Every line of the data needs to be returned exactly.

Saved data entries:
§
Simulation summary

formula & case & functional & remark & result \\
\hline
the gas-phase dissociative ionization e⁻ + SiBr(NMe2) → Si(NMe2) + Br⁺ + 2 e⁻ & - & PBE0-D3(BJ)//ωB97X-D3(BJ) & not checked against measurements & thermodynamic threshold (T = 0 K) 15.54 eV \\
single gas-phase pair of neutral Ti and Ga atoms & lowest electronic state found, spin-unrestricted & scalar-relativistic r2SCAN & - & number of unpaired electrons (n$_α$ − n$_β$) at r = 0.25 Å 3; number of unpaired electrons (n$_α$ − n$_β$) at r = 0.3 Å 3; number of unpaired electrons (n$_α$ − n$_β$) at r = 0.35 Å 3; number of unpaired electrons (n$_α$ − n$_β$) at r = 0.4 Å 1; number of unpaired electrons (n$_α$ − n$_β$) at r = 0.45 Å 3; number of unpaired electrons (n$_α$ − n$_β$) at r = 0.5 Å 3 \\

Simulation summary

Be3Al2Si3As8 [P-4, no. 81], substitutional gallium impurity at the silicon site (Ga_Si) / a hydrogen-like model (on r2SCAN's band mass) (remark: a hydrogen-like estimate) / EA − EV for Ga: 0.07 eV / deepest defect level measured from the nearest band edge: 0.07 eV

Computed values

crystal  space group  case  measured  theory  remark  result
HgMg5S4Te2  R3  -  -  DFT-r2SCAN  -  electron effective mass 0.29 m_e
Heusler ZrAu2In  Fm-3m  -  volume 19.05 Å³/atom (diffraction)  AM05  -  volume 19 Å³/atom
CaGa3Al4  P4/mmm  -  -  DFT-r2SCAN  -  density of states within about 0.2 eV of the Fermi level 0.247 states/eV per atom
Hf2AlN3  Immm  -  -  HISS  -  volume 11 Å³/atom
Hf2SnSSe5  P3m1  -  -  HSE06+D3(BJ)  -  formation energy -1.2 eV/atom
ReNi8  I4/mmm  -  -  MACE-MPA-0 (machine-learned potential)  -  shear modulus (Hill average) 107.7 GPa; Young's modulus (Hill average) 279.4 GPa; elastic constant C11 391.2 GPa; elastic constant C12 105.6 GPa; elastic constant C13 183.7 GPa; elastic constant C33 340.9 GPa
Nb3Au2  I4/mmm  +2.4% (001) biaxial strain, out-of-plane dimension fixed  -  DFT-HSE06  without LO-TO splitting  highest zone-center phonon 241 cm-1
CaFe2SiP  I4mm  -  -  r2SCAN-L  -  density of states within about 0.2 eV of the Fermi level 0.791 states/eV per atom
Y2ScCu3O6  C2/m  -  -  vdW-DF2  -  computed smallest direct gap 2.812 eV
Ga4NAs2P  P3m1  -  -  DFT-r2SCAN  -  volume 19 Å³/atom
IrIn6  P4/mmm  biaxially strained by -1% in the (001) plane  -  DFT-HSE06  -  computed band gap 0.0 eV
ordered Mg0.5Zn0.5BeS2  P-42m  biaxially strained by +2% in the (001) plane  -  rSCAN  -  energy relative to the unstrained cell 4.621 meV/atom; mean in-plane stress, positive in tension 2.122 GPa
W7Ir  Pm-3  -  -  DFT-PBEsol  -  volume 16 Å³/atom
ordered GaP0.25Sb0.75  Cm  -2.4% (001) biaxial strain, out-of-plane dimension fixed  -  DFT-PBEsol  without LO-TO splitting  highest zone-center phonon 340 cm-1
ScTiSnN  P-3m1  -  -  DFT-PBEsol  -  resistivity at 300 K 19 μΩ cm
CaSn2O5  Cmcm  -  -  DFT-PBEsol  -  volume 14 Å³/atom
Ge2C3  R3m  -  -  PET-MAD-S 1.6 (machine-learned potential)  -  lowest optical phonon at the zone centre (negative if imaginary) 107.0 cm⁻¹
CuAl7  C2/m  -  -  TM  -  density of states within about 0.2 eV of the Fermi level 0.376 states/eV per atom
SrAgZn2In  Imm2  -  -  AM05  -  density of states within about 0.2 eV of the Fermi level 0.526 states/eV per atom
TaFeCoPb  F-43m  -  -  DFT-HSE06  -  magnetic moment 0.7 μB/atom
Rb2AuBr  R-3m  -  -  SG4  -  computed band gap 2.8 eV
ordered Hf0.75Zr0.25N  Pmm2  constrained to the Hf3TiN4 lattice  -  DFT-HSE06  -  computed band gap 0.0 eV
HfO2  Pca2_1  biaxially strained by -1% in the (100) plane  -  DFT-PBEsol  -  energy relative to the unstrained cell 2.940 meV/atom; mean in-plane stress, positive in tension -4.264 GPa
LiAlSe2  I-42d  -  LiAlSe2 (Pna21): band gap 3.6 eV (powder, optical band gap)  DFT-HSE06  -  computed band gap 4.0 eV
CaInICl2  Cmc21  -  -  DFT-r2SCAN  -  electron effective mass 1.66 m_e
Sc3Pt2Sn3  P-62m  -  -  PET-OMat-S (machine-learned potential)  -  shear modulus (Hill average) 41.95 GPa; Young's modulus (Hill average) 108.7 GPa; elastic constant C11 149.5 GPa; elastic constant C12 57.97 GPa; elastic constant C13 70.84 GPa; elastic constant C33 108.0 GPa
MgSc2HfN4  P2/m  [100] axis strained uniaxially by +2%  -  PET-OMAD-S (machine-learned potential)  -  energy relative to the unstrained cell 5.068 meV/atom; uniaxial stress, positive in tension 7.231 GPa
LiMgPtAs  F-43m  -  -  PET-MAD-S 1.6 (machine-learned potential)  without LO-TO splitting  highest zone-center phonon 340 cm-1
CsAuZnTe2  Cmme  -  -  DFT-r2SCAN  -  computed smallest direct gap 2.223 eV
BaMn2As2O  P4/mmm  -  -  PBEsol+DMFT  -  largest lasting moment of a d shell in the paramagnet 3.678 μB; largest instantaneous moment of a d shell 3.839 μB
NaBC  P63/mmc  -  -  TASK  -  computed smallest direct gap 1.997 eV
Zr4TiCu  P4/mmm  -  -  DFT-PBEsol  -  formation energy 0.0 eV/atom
§
RESULT OF THE TASK:
Simulation summary

formula & case & functional & remark & result \\
\hline
the gas-phase dissociative ionization e⁻ + SiBr(NMe2) → Si(NMe2) + Br⁺ + 2 e⁻ & - & PBE0-D3(BJ)//ωB97X-D3(BJ) & not checked against measurements & thermodynamic threshold (T = 0 K) 15.54 eV \\
single gas-phase pair of neutral Ti and Ga atoms & lowest electronic state found, spin-unrestricted & scalar-relativistic r2SCAN & - & number of unpaired electrons (n$_α$ − n$_β$) at r = 0.25 Å 3; number of unpaired electrons (n$_α$ − n$_β$) at r = 0.3 Å 3; number of unpaired electrons (n$_α$ − n$_β$) at r = 0.35 Å 3; number of unpaired electrons (n$_α$ − n$_β$) at r = 0.4 Å 1; number of unpaired electrons (n$_α$ − n$_β$) at r = 0.45 Å 3; number of unpaired electrons (n$_α$ − n$_β$) at r = 0.5 Å 3 \\

Simulation summary

Be3Al2Si3As8 [P-4, no. 81], substitutional gallium impurity at the silicon site (Ga_Si) / a hydrogen-like model (on r2SCAN's band mass) (remark: a hydrogen-like estimate) / EA − EV for Ga: 0.07 eV / deepest defect level measured from the nearest band edge: 0.07 eV

Computed values

crystal  space group  case  measured  theory  remark  result
HgMg5S4Te2  R3  -  -  DFT-r2SCAN  -  electron effective mass 0.29 m_e
Heusler ZrAu2In  Fm-3m  -  volume 19.05 Å³/atom (diffraction)  AM05  -  volume 19 Å³/atom
CaGa3Al4  P4/mmm  -  -  DFT-r2SCAN  -  density of states within about 0.2 eV of the Fermi level 0.247 states/eV per atom
Hf2AlN3  Immm  -  -  HISS  -  volume 11 Å³/atom
Hf2SnSSe5  P3m1  -  -  HSE06+D3(BJ)  -  formation energy -1.2 eV/atom
ReNi8  I4/mmm  -  -  MACE-MPA-0 (machine-learned potential)  -  shear modulus (Hill average) 107.7 GPa; Young's modulus (Hill average) 279.4 GPa; elastic constant C11 391.2 GPa; elastic constant C12 105.6 GPa; elastic constant C13 183.7 GPa; elastic constant C33 340.9 GPa
Nb3Au2  I4/mmm  +2.4% (001) biaxial strain, out-of-plane dimension fixed  -  DFT-HSE06  without LO-TO splitting  highest zone-center phonon 241 cm-1
CaFe2SiP  I4mm  -  -  r2SCAN-L  -  density of states within about 0.2 eV of the Fermi level 0.791 states/eV per atom
Y2ScCu3O6  C2/m  -  -  vdW-DF2  -  computed smallest direct gap 2.812 eV
Ga4NAs2P  P3m1  -  -  DFT-r2SCAN  -  volume 19 Å³/atom
IrIn6  P4/mmm  biaxially strained by -1% in the (001) plane  -  DFT-HSE06  -  computed band gap 0.0 eV
ordered Mg0.5Zn0.5BeS2  P-42m  biaxially strained by +2% in the (001) plane  -  rSCAN  -  energy relative to the unstrained cell 4.621 meV/atom; mean in-plane stress, positive in tension 2.122 GPa
W7Ir  Pm-3  -  -  DFT-PBEsol  -  volume 16 Å³/atom
ordered GaP0.25Sb0.75  Cm  -2.4% (001) biaxial strain, out-of-plane dimension fixed  -  DFT-PBEsol  without LO-TO splitting  highest zone-center phonon 340 cm-1
ScTiSnN  P-3m1  -  -  DFT-PBEsol  -  resistivity at 300 K 19 μΩ cm
CaSn2O5  Cmcm  -  -  DFT-PBEsol  -  volume 14 Å³/atom
Ge2C3  R3m  -  -  PET-MAD-S 1.6 (machine-learned potential)  -  lowest optical phonon at the zone centre (negative if imaginary) 107.0 cm⁻¹
CuAl7  C2/m  -  -  TM  -  density of states within about 0.2 eV of the Fermi level 0.376 states/eV per atom
SrAgZn2In  Imm2  -  -  AM05  -  density of states within about 0.2 eV of the Fermi level 0.526 states/eV per atom
TaFeCoPb  F-43m  -  -  DFT-HSE06  -  magnetic moment 0.7 μB/atom
Rb2AuBr  R-3m  -  -  SG4  -  computed band gap 2.8 eV
ordered Hf0.75Zr0.25N  Pmm2  constrained to the Hf3TiN4 lattice  -  DFT-HSE06  -  computed band gap 0.0 eV
HfO2  Pca2_1  biaxially strained by -1% in the (100) plane  -  DFT-PBEsol  -  energy relative to the unstrained cell 2.940 meV/atom; mean in-plane stress, positive in tension -4.264 GPa
LiAlSe2  I-42d  -  LiAlSe2 (Pna21): band gap 3.6 eV (powder, optical band gap)  DFT-HSE06  -  computed band gap 4.0 eV
CaInICl2  Cmc21  -  -  DFT-r2SCAN  -  electron effective mass 1.66 m_e
Sc3Pt2Sn3  P-62m  -  -  PET-OMat-S (machine-learned potential)  -  shear modulus (Hill average) 41.95 GPa; Young's modulus (Hill average) 108.7 GPa; elastic constant C11 149.5 GPa; elastic constant C12 57.97 GPa; elastic constant C13 70.84 GPa; elastic constant C33 108.0 GPa
MgSc2HfN4  P2/m  [100] axis strained uniaxially by +2%  -  PET-OMAD-S (machine-learned potential)  -  energy relative to the unstrained cell 5.068 meV/atom; uniaxial stress, positive in tension 7.231 GPa
LiMgPtAs  F-43m  -  -  PET-MAD-S 1.6 (machine-learned potential)  without LO-TO splitting  highest zone-center phonon 340 cm-1
CsAuZnTe2  Cmme  -  -  DFT-r2SCAN  -  computed smallest direct gap 2.223 eV
BaMn2As2O  P4/mmm  -  -  PBEsol+DMFT  -  largest lasting moment of a d shell in the paramagnet 3.678 μB; largest instantaneous moment of a d shell 3.839 μB
NaBC  P63/mmc  -  -  TASK  -  computed smallest direct gap 1.997 eV
Zr4TiCu  P4/mmm  -  -  DFT-PBEsol  -  formation energy 0.0 eV/atom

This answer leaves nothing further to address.